To continue unravelling the China Chapter... Back in the Summer I tried to get myself to China, but it was different. I can see now that it was for all for the wrong reasons. Teaching English in China, was JUST to keep myself the road – that was leading me away from Ireland. I remember what my sister Emma said to me when we were speaking of China (in July)… She suggested I take a time-out in Ireland and once my body was refuelled, I’d travel to far east Asia and have fresh experiences. She was actually predicting what’s happening right now! But, I had such a different mind-set than the one I have today. In July I didn’t even think of going to China as being an amazing experience! All I could think about was: get me out of Europe and Please let the journey around the world continue! I didn’t think along the lines of true appreciation for the fact that I could get myself a teaching job on the otherside of the world… Oh no! I was driven by a passion and maybe even an obsession – but was pushing it to its limits and causing myself to be blinded by the experiences I was actually undergoing.
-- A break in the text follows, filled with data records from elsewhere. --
Relaxed structures from a DFT study of atomic B adsorbed on Si-terminated CoSi2(111)

They can include metastable forms and reference structures, such as a clean host or a free molecule. Learned potentials proposed many of the starting structures, and made any amorphous part.

A slab (BCo36Si72), relaxed in rev-vdW-DF2 with the first 54 atoms held:
109
Lattice="11.3475 0 0 -5.6737 9.8272 0 0 0 25" pbc="T T F"
Si 0 2.184 6
Si 3.783 2.184 6
Si 7.565 2.184 6
Si -1.891 5.46 6
Si 1.891 5.46 6
Si 5.674 5.46 6
Si -3.782 8.735 6
Si 0 8.735 6
Si 3.783 8.735 6
Co 1.891 1.092 6.772
Co 5.674 1.092 6.772
Co 9.456 1.092 6.772
Co 0 4.368 6.772
Co 3.783 4.368 6.772
Co 7.565 4.368 6.772
Co -1.891 7.643 6.772
Co 1.891 7.643 6.772
Co 5.674 7.643 6.772
Si 0 0 7.544
Si 3.783 0 7.544
Si 7.565 0 7.544
Si -1.891 3.276 7.544
Si 1.891 3.276 7.544
Si 5.674 3.276 7.544
Si -3.783 6.552 7.544
Si 0 6.552 7.544
Si 3.783 6.552 7.544
Si 1.891 1.092 9.088
Si 5.674 1.092 9.088
Si 9.456 1.092 9.088
Si 0 4.368 9.088
Si 3.783 4.368 9.088
Si 7.565 4.368 9.088
Si -1.891 7.643 9.088
Si 1.891 7.643 9.088
Si 5.674 7.643 9.088
Co 0 0 9.861
Co 3.783 0 9.861
Co 7.565 0 9.861
Co -1.891 3.276 9.861
Co 1.891 3.276 9.861
Co 5.674 3.276 9.861
Co -3.783 6.552 9.861
Co 0 6.552 9.861
Co 3.783 6.552 9.861
Si 0 2.184 10.633
Si 3.783 2.184 10.633
Si 7.565 2.184 10.633
Si -1.891 5.46 10.633
Si 1.891 5.46 10.633
Si 5.674 5.46 10.633
Si -3.782 8.735 10.633
Si 0 8.735 10.633
Si 3.783 8.735 10.633
Si -1.875 3.25 12.168
Si 1.91 3.264 12.19
Si 5.689 3.264 12.188
Si 0.03 6.549 12.168
Si 3.797 6.539 12.205
Si -3.782 6.55 12.167
Si -5.657 9.819 12.205
Si -1.874 9.818 12.188
Si 1.906 9.818 12.203
Co -1.878 5.451 12.844
Co 3.798 2.174 12.936
Co 0.009 2.185 12.959
Co 7.583 2.183 12.96
Co 1.894 5.45 12.959
Co 5.697 5.449 12.956
Co -3.763 8.719 12.957
Co 0.009 8.718 12.96
Co 3.797 8.726 12.967
Si 1.901 1.085 13.715
Si 5.684 1.085 13.718
Si 0.018 4.356 13.727
Si 3.793 4.361 13.715
Si 7.564 4.355 13.726
Si -1.882 7.649 13.726
Si 9.466 1.09 13.755
Si 1.897 7.635 13.755
Si 5.689 7.634 13.753
Si -1.889 5.457 14.957
Si -0.005 2.214 15.278
Si 3.787 2.18 15.253
Si 7.576 2.213 15.278
Si 1.862 5.447 15.278
Si 5.709 5.446 15.275
Si -3.755 8.709 15.275
Si -0.021 8.709 15.278
Si 3.785 8.732 15.281
Co 1.888 1.087 16.013
Co 5.679 1.087 16.016
Co 3.784 4.371 16.013
Co 9.458 1.093 16.084
Co -0.121 4.436 16.116
Co 7.688 4.437 16.113
Co -1.892 7.5 16.113
Co 1.89 7.638 16.084
Co 5.678 7.639 16.083
Si 0.006 0.003 16.709
Si 7.556 0.004 16.709
Si 1.868 3.288 16.688
Si 5.694 3.288 16.689
Si 3.781 6.543 16.709
Si -1.893 9.801 16.689
Si 7.505 6.584 16.849
Si 9.453 3.207 16.852
B -1.887 5.455 16.924
Si 0.056 6.586 16.852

But now, it’s so different. I realized that back in July when I spoke of teaching my heart wasn’t in it. It was purely a means to an end – focussed on setting myself up financially. But now, my heart really feels it already. When I was taking the interview I felt it… and that’s the main reassurance I used when I accepted the position. When that certainty is there, that the job isn’t a means to an end, but a passage that will bring me into the world again so I can healthily continue travelling, appreciating and embracing, then doesn’t the ‘fear’ of the contract instantly vanish! Yes! And when I focus on how much life I feel when I’m in front of a classroom full of kids, then isn’t that sense of life enough to keep me free to express myself and to embrace the next step! Yes! I reckon so…
I kept all of this ever so quiet, up until Christmas, because the visa hadn’t come through. When I accepted the job, they told me it would take around 6 weeks for the working permit to be approved on their end. Then it would need to be sorted, here on my end. For weeks, I put all of my energies into the book and I felt amazed that the road to China was being carved, without any effort on my behalf!
At Christmas I started to tell some close friends in Holland about my plans and when I came back to Ireland, I felt so strongly that my visa WOULD be approved, no matter what! And guess what… Last week Monday I opened my email and there it was! The recruitment agency had sent me an email stating that the visa had come through and that the documents were being sent to me! I couldn’t believe it! It was really happening! I cried (only a few tears of happiness and relief..haha)! The documents should be falling on the doormat any day now, and then it won’t be long before a date will be set. I’m expected to leave around the middle of February!